2. Where ksqlDB Sits in the Kafka Stack

ksqlDB is built on top of Kafka Streams. That means many concepts from Parts 017–021 still apply:

  • topics;
  • keys;
  • partitions;
  • Serdes;
  • stream/table duality;
  • state stores;
  • changelog topics;
  • repartitioning;
  • windowing;
  • joins;
  • processing guarantees.

The syntax changes. The distributed systems reality does not.


3. ksqlDB Is Not a Traditional Database

A relational database usually answers queries over stored tables.

ksqlDB processes rows as events flow through Kafka topics.

ConceptRelational DatabaseksqlDB
Data sourceTables stored in DBKafka topics
Query styleMostly finite query over current dataContinuous or streaming query over event flow
StateDatabase storage engineKafka Streams state stores + Kafka topics
MutationSQL insert/update/deleteEvents/changelog records in Kafka
Scaling unitDB server/partitioningKafka partitions + ksqlDB tasks
Consistency boundaryDB transactionKafka/Streams processing boundary
Query lifecycleQuery runs and returnsPersistent query may run indefinitely

The danger is importing relational assumptions into event streaming.

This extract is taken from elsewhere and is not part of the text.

optimiser's points go through the program's interface for dynamics, which can warn of a trajectory's energy whenever the search jumps to an unrelated structure. A real change of electronic state at a given structure shows against its single point, and is then listed as a doubt."}, "known_errors": ["This sort of step hasn't been checked against measurements. Where 19 of our saddles' energies from the gas were set against experiments, mostly for small molecules on silicon and metals, r²SCAN+rVV10 was off by 0.38 eV on average (76% of their mean size), and too low in 18. On the same structures the error was 0.30 eV (59%) in rev-vdW-DF2, 0.28 eV (56%) in RPBE.", "In 97 random steps of this kind, searched with one potential, a second search with twice the tries found a path more than 0.1 eV lower, or one with no barrier, in 16, where barriers averaged 0.9 eV. Three slower ones hadn't ended, and neither search can find a mechanism that wasn't among its routes.", "On our structures, mostly of non-metals, VASP's single points repeated 133 of r²SCAN+rVV10's barriers to 0.008 eV on average (1% of their mean size), and 159 reaction energies to 0.012 eV (1%). A finer k-mesh moved such values by under 0.01 eV on average (under 1%), and by 0.17 eV at most.", "Energies are electronic ones, extrapolated to no smearing, with no zero-point, thermal or entropy terms and no spin–orbit coupling. They hold for this slab and coverage, and the slab's size wasn't varied for this case."], "doubts": ["Some of these results are doubtful; see the notes after them."], "reacting_bonds": {"site_and_mechanism": "from a CH₃ bonded to one O", "bonds_to_form": ["Hf112–H122"], "bonds_to_break": ["C118–H122"], "bonds_free_to_break_or_stay": ["Hf112–O119"]}, "outcome": "One saddle was found on the path. The step's largest rise is from the surface before the step to the products apart.", "values": [{"quantity": "barrier", "definition": "The energy of the saddle less that of the surface before the step.", "eV": {"r²SCAN+rVV10": 2.47, "HSE06-D3(BJ)": 2.58, "rev-vdW-DF2": 2.4, "RPBE": 2.55, "ωB97M-V": 2.39}, "agreement": "The slab's 4 methods with dispersion span 0.19 eV, or 8% of r²SCAN+rVV10's value.", "zero_point_term_to_add_eV": {"r²SCAN+rVV10": -0.17}}, {"quantity": "reverse barrier", "definition": "The energy of the saddle less that of the path's end.", "eV": {"r²SCAN+rVV10": 0.12, "HSE06-D3(BJ)": 0.15, "rev-vdW-DF2": 0.13, "RPBE": 0.17, "ωB97M-V": 0.16}, "agreement": "The slab's 4 methods with dispersion span 0.04 eV, or 33% of r²SCAN+rVV10's value.", "zero_point_term_to_add_eV": {"r²SCAN+rVV10": -0.02}}, {"quantity": "largest rise", "definition": "Each method's own largest rise from one state to a later one, between the reactants and the products, among the states that it calculated. In r²SCAN+rVV10 it's from the surface before the step to the products apart.", "eV": {"r²SCAN+rVV10": 3.12, "HSE06-D3(BJ)": 3.07, "rev-vdW-DF2": 2.91, "RPBE": 2.62, "ωB97M-V": 2.98}, "agreement": "The slab's 4 methods with dispersion span 0.21 eV, or 7% of r²SCAN+rVV10's value.", "zero_point_term_to_add_eV": {"r²SCAN+rVV10": -0.24}}, {"quantity": "reaction energy", "definition": "The energy of the products apart less that of the surface before the step. It's negative where the step releases energy. The surface after was relaxed from this path's end, and may not be in its lowest form.", "eV": {"r²SCAN+rVV10": 3.12, "HSE06-D3(BJ)": 3.07, "rev-vdW-DF2": 2.91, "RPBE": 2.62, "ωB97M-V": 2.98}, "agreement": "The slab's 4 methods with dispersion agree on the sign, and span 0.21 eV, or 7% of r²SCAN+rVV10's value. RPBE, without dispersion, has the same sign as r²SCAN+rVV10.", "zero_point_term_to_add_eV": {"r²SCAN+rVV10": -0.24}}, {"quantity": "reaction energy before anything leaves", "definition": "The energy of the path's end less that of the surface before the step.", "eV": {"r²SCAN+rVV10": 2.35, "HSE06-D3(BJ)": 2.43, "rev-vdW-DF2": 2.27, "RPBE": 2.39, "ωB97M-V": 2.24}, "agreement": "The slab's 4 methods with dispersion agree on the sign, and span 0.19 eV, or 8% of r²SCAN+rVV10's value. RPBE, without dispersion, has the same sign as r²SCAN+rVV10.", "zero_point_term_to_add_eV": {"r²SCAN+rVV10": -0.16}}, {"quantity": "desorption energy of what leaves", "definition": "The energy of the products apart less that of the path's end. It includes the surface's relaxation afterwards, and no barrier to it was searched for.", "eV": {"r²SCAN+rVV10": 0.76, "HSE06-D3(BJ)": 0.63, "rev-vdW-DF2": 0.64, "RPBE": 0.23, "ωB97M-V": 0.74}, "agreement": "The slab's 4 methods with dispersion agree on the sign, and span 0.13 eV, or 17% of r²SCAN+rVV10's value. RPBE, without dispersion, has the same sign as r²SCAN+rVV10.", "zero_point_term_to_add_eV": {"r²SCAN+rVV10": -0.08}}], "rate_constants": {"about": "log₁₀ of rates in s⁻¹ over one saddle at one site, by harmonic transition-state theory. Each takes its method's energies, and r²SCAN+rVV10's quantum vibrations of the atoms that the zero-point terms cover, with those under 50 cm⁻¹ raised to that. The spread is that of the methods with dispersion. It isn't the whole error, since tunnelling, other paths, anharmonic motion and the other atoms' entropy are left out. None is given where a barrier is too low for the theory, or from a molecule that the method binds by under 3kT. They haven't been checked against measurements, and aren't rates of growth or etching.", "tables": [{"of": "From the surface before the step over the saddle. The products lie above this saddle, so the whole step can be far slower.", "rates": [{"celsius": 100, "log10_per_second": {"r²SCAN+rVV10": -18.7, "HSE06-D3(BJ)": -20.2, "rev-vdW-DF2": -17.7, "RPBE": -19.8, "ωB97M-V": -17.6}, "spread_in_decades": 2.6}, {"celsius": 200, "log10_per_second": {"r²SCAN+rVV10": -12.0, "HSE06-D3(BJ)": -13.2, "rev-vdW-DF2": -11.3, "RPBE": -12.9, "ωB97M-V": -11.2}, "spread_in_decades": 2.0}, {"celsius": 300, "log10_per_second": {"r²SCAN+rVV10": -7.7, "HSE06-D3(BJ)": -8.7, "rev-vdW-DF2": -7.1, "RPBE": -8.4, "ωB97M-V": -7.0}, "spread_in_decades": 1.7}, {"celsius": 400, "log10_per_second": {"r²SCAN+rVV10": -4.6, "HSE06-D3(BJ)": -5.5, "rev-vdW-DF2": -4.1, "RPBE": -5.2, "ωB97M-V": -4.0}, "spread_in_decades": 1.5}]}, {"of": "Backwards from the path's end over the saddle. The molecule can desorb instead, so this doesn't rank gases by how readily they react.", "rates": [{"celsius": 100, "log10_per_second": {"r²SCAN+rVV10": 11.1, "HSE06-D3(BJ)": 10.6, "rev-vdW-DF2": 10.9, "RPBE": 10.4, "ωB97M-V": 10.6}, "spread_in_decades": 0.5}, {"celsius": 200, "log10_per_second": {"r²SCAN+rVV10": 11.4, "HSE06-D3(BJ)": 11.0, "rev-vdW-DF2": 11.3, "RPBE": 10.9, "ωB97M-V": 11.0}, "spread_in_decades": 0.4}, {"celsius": 300, "log10_per_second": {"r²SCAN+rVV10": 11.6, "HSE06-D3(BJ)": 11.3, "rev-vdW-DF2": 11.5, "RPBE": 11.2, "ωB97M-V": 11.3}, "spread_in_decades": 0.3}, {"celsius": 400, "log10_per_second": {"r²SCAN+rVV10": 11.8, "HSE06-D3(BJ)": 11.5, "rev-vdW-DF2": 11.7, "RPBE": null, "ωB97M-V": 11.5}, "spread_in_decades": 0.3}]}]}, "notes": ["A separate search over sites and conformers found no product of this equation alone that lies more than 0.05 eV below this path's."], "states": {"about": "All of these are r²SCAN+rVV10's, unless a key names another method. An atom's number is its place in the cell, and a bonded neighbour is any atom within about 1.3 times the sum of the covalent radii, which at a saddle can be a mere contact. Energies count from the surface before the step, with any arriving gas far away. An imaginary wavenumber is from DFT's curvature along a direction that the optimiser's model gave, so its size is a lower limit. Stiff vibrations are the harmonic ones above 1300 cm⁻¹, of the atoms around the reacting bonds alone. A slab's gap and edges are those of the whole thin slab at its k-points, surface states and underside included, so they aren't the material's own. Where a molecule has no bound empty level, its LUMO is a state of its box. The dipole is the whole cell's, and is positive where its positive end is on top.", "in_order": [{"state": "the surface before the step", "is": "a minimum", "energy_eV": 0.0, "lengths_Å": {"Hf112–H122": 3.7, "C118–H122": 1.09, "Hf112–O119": 1.9}, "stiff_vibrations_per_cm": [1482, 1494, 1496, 2988, 3052, 3065, 3721], "bonded_neighbours_Å": {"Hf112": "O119 1.90, O98 1.95, O114 1.98, O124 2.02, O105 2.35", "C118": "H121 1.09, H120 1.09, H122 1.09, O119 1.40", "O119": "C118 1.40, Hf112 1.90", "H122": "C118 1.09"}, "bader_charges_e": {"Hf112": 2.68, "C118": 0.61, "O119": -1.24, "H122": 0.0}, "gap_eV": {"r²SCAN+rVV10": 5.55, "HSE06-D3(BJ)": 6.51}, "band_edges_from_the_vacuum_eV": {"r²SCAN+rVV10": {"highest_filled": -6.65, "lowest_empty": -1.1}, "HSE06-D3(BJ)": {"highest_filled": -7.47, "lowest_empty": -0.96}}, "dipole_e_Å": 0.39}, {"state": "the path's start", "is": "a minimum", "energy_eV": 0.0, "lengths_Å": {"Hf112–H122": 3.76, "C118–H122": 1.09, "Hf112–O119": 1.9}}, {"state": "the saddle", "is": "a saddle", "energy_eV": 2.47, "lengths_Å": {"Hf112–H122": 1.88, "C118–H122": 2.5, "Hf112–O119": 2.38}, "angles_deg": {"C118–H122–Hf112": 84, "O119–Hf112–H122": 78}, "imaginary_wavenumber_per_cm": 206, "stiff_vibrations_per_cm": [1511, 1583, 1721, 2947, 3049, 3737], "bonded_neighbours_Å": {"Hf112": "H122 1.88, O98 1.95, O114 1.98, O124 2.01, O105 2.34, O119 2.38", "C118": "H120 1.10, H121 1.10, O119 1.22", "O119": "C118 1.22, Hf112 2.38", "H122": "Hf112 1.88"}, "bader_charges_e": {"Hf112": 2.61, "C118": 1.04, "O119": -1.2, "H122": -0.56}, "gap_eV": {"r²SCAN+rVV10": 3.25, "HSE06-D3(BJ)": 4.36}, "dipole_e_Å": 0.61}, {"state": "the path's end", "is": "a minimum", "energy_eV": 2.35, "lengths_Å": {"Hf112–H122": 1.86, "C118–H122": 2.87, "Hf112–O119": 2.36}, "stiff_vibrations_per_cm": [1510, 1650, 1757, 2946, 3050, 3740], "bonded_neighbours_Å": {"Hf112": "H122 1.86, O98 1.95, O114 1.97, O124 2.03, O105 2.35, O119 2.36", "C118": "H120 1.10, H121 1.10, O119 1.21", "O119": "C118 1.21, Hf112 2.36", "H122": "Hf112 1.86"}, "bader_charges_e": {"Hf112": 2.61, "C118": 1.04, "O119": -1.18, "H122": -0.58}, "gap_eV": {"r²SCAN+rVV10": 2.94, "HSE06-D3(BJ)": 4.09}, "dipole_e_Å": 0.78}, {"state": "the surface after the step", "is": "a minimum", "lengths_Å": {"Hf112–H122": 1.84}, "stiff_vibrations_per_cm": [1720, 3724], "bonded_neighbours_Å": {"Hf112": "H122 1.84, O98 1.94, O114 1.95, O124 2.01, O105 2.33", "H122": "Hf112 1.84"}, "bader_charges_e": {"Hf112": 2.56, "H122": -0.56}, "gap_eV": {"r²SCAN+rVV10": 5.54, "HSE06-D3(BJ)": 6.36}, "band_edges_from_the_vacuum_eV": {"r²SCAN+rVV10": {"highest_filled": -7.04, "lowest_empty": -1.5}, "HSE06-D3(BJ)": {"highest_filled": -7.64, "lowest_empty": -1.28}}, "dipole_e_Å": -0.04}, {"state": "the leaving gas", "is": "a molecule of CH₂O", "stiff_vibrations_per_cm": [1532, 1812, 2859, 2907], "bonded_neighbours_Å": {"C118": "H121 1.11, H120 1.11, O119 1.20", "O119": "C118 1.20"}, "bader_charges_e": {"C118": 1.1, "O119": -1.14}, "homo_lumo_gap_eV": {"r²SCAN+rVV10": 4.22, "HSE06-D3(BJ)": 5.66}}]}, "structures": {"about": "Positions in Å of the reacting groups and the atoms that hold them, with the vacuum along +z. The minima and saddles are r²SCAN+rVV10's.", "the path's start": "O98 1.49 11.22 13.80; O105 4.75 11.61 14.18; Hf112 2.70 11.42 15.32; O114 3.02 13.37 15.45; C118 0.64 11.37 17.86; O119 1.55 11.20 16.82; H120 0.80 12.34 18.36; H121 0.75 10.58 18.61; H122 -0.38 11.35 17.48; O124 3.73 9.71 15.57", "the saddle": "O98 1.51 11.19 13.84; O105 4.81 11.57 14.18; Hf112 2.78 11.38 15.31; O114 2.90 13.36 15.37; C118 3.68 12.02 18.05; O119 4.33 11.60 17.11; H120 2.97 12.85 17.95; H121 3.84 11.59 19.06; H122 1.67 11.21 16.82; O124 3.50 9.51 15.48", "the path's end": "O98 1.48 11.20 13.84; O105 4.81 11.58 14.18; Hf112 2.76 11.39 15.30; O114 2.92 13.35 15.37; C118 4.11 11.41 18.26; O119 4.31 11.57 17.07; H120 3.10 11.24 18.64; H121 4.96 11.43 18.96; H122 1.66 11.15 16.79; O124 3.54 9.52 15.41"}, "notes_on_the_results": {"doubts": ["At the saddle none of the step's own bonds is clearly forming or breaking: each is either well beyond a bond's length or little changed by the unstable mode, in which H121 moves most. So it's either a very loose saddle or that of another motion on the way, such as a group's turning. Values that rest on it are this path's, and a better path may lie lower."]}, "run_times": ["search for the lowest product with the learned potential PET-MAD and D3(BJ), 2 runs (127 to 133 atoms): 714 to 799 s each on 16 vCPUs (AMD EPYC).", "first guesses at the step's saddles with the learned potential PET-MAD and D3(BJ), 2 runs (127 to 133 atoms): 317 to 398 s each on 16 vCPUs (Intel Xeon).", "relaxations with a learned potential, and not DFT, 2 runs (123 to 127 atoms): 13 to 53 s each on one shared H100.", "checks of the proposed structures with the learned potential PET-MAD and D3(BJ), 3 runs (127 to 133 atoms): 43 to 235 s each on 8 vCPUs (AMD EPYC).", "r²SCAN+rVV10 relaxation in our DFT code, with the learned potential PET-MAD choosing the steps, 12 runs (112 to 127 atoms): 32 to 334 s each on 16 vCPUs (AMD EPYC, AMD EPYC 9755, Intel Xeon).", "r²SCAN+rVV10 single point in our DFT code, with a search for lower electronic states, 15 runs (112 to 127 atoms): 43 to 232 s each on 16 vCPUs (AMD EPYC, AMD EPYC 9755, Intel Xeon).", "r²SCAN+rVV10 relaxation of a molecule in our DFT code, with the learned potential PET-MAD choosing the steps (21 atoms): 103 s on 16 vCPUs (AMD EPYC).", "r²SCAN+rVV10 single point of a molecule in our DFT code, with a search for lower electronic states (21 atoms): 54 s on 16 vCPUs (AMD EPYC).", "search for the step's paths with the learned potential PET-MAD and D3(BJ) (127 atoms): 2,673 s on 16 vCPUs (AMD EPYC).", "searches for saddles and their ends with a learned potential, and not DFT, 3 runs (127 atoms): 14 to 45 s each on one shared H100.", "turning groups about their bonds, with no energies: 2 s on 4 vCPUs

4. The Two Core Abstractions: STREAM and TABLE

ksqlDB has two foundational logical abstractions:

  • STREAM
  • TABLE

They map closely to Kafka Streams concepts:

ksqlDBKafka Streams EquivalentMeaning
STREAMKStreamSequence of independent events/facts.
TABLEKTableChangelog/latest value per key.

4.1 STREAM Mental Model

A stream is an append-only sequence of events.

Examples:

  • OrderSubmitted
  • PaymentAuthorized
  • CaseEscalated
  • ShipmentDelayed
  • UserClicked

A stream asks:

What happened?

Example:

CREATE STREAM orders_submitted (
  order_id STRING KEY,
  customer_id STRING,
  amount_cents BIGINT,
  submitted_at BIGINT
) WITH (
  KAFKA_TOPIC='orders.submitted.v1',
  VALUE_FORMAT='AVRO'
);

This statement does not copy all data into a traditional table. It declares a logical schema over a Kafka topic.

4.2 TABLE Mental Model

A table represents latest state per key.

Examples:

  • latest customer profile;
  • current account balance projection;
  • current case status;
  • latest device configuration;
  • product catalog by SKU.

A table asks:

What is the current value for this key?

Example:

CREATE TABLE customer_profile (
  customer_id STRING PRIMARY KEY,
  segment STRING,
  risk_tier STRING,
  updated_at BIGINT
) WITH (
  KAFKA_TOPIC='customer.profile.v1',
  VALUE_FORMAT='AVRO'
);

A table topic is usually compacted because older values for a key can be superseded by newer values.


5. Stream-Table Duality

The same Kafka topic can often be interpreted as either:

  • a log of events;
  • a changelog of state.

Example records:

key=c-1 value={segment=bronze, risk=low}
key=c-1 value={segment=silver, risk=medium}
key=c-2 value={segment=gold, risk=low}

As a stream:

  • three profile change events happened.

As a table:

  • current c-1 profile is silver/medium;
  • current c-2 profile is gold/low.

Choosing STREAM vs TABLE is not syntax preference. It is semantic commitment.


6. Query Types

ksqlDB has three major query types:

  1. persistent queries;
  2. push queries;
  3. pull queries.

6.1 Persistent Queries

Persistent queries run continuously on the server and write results to Kafka topics.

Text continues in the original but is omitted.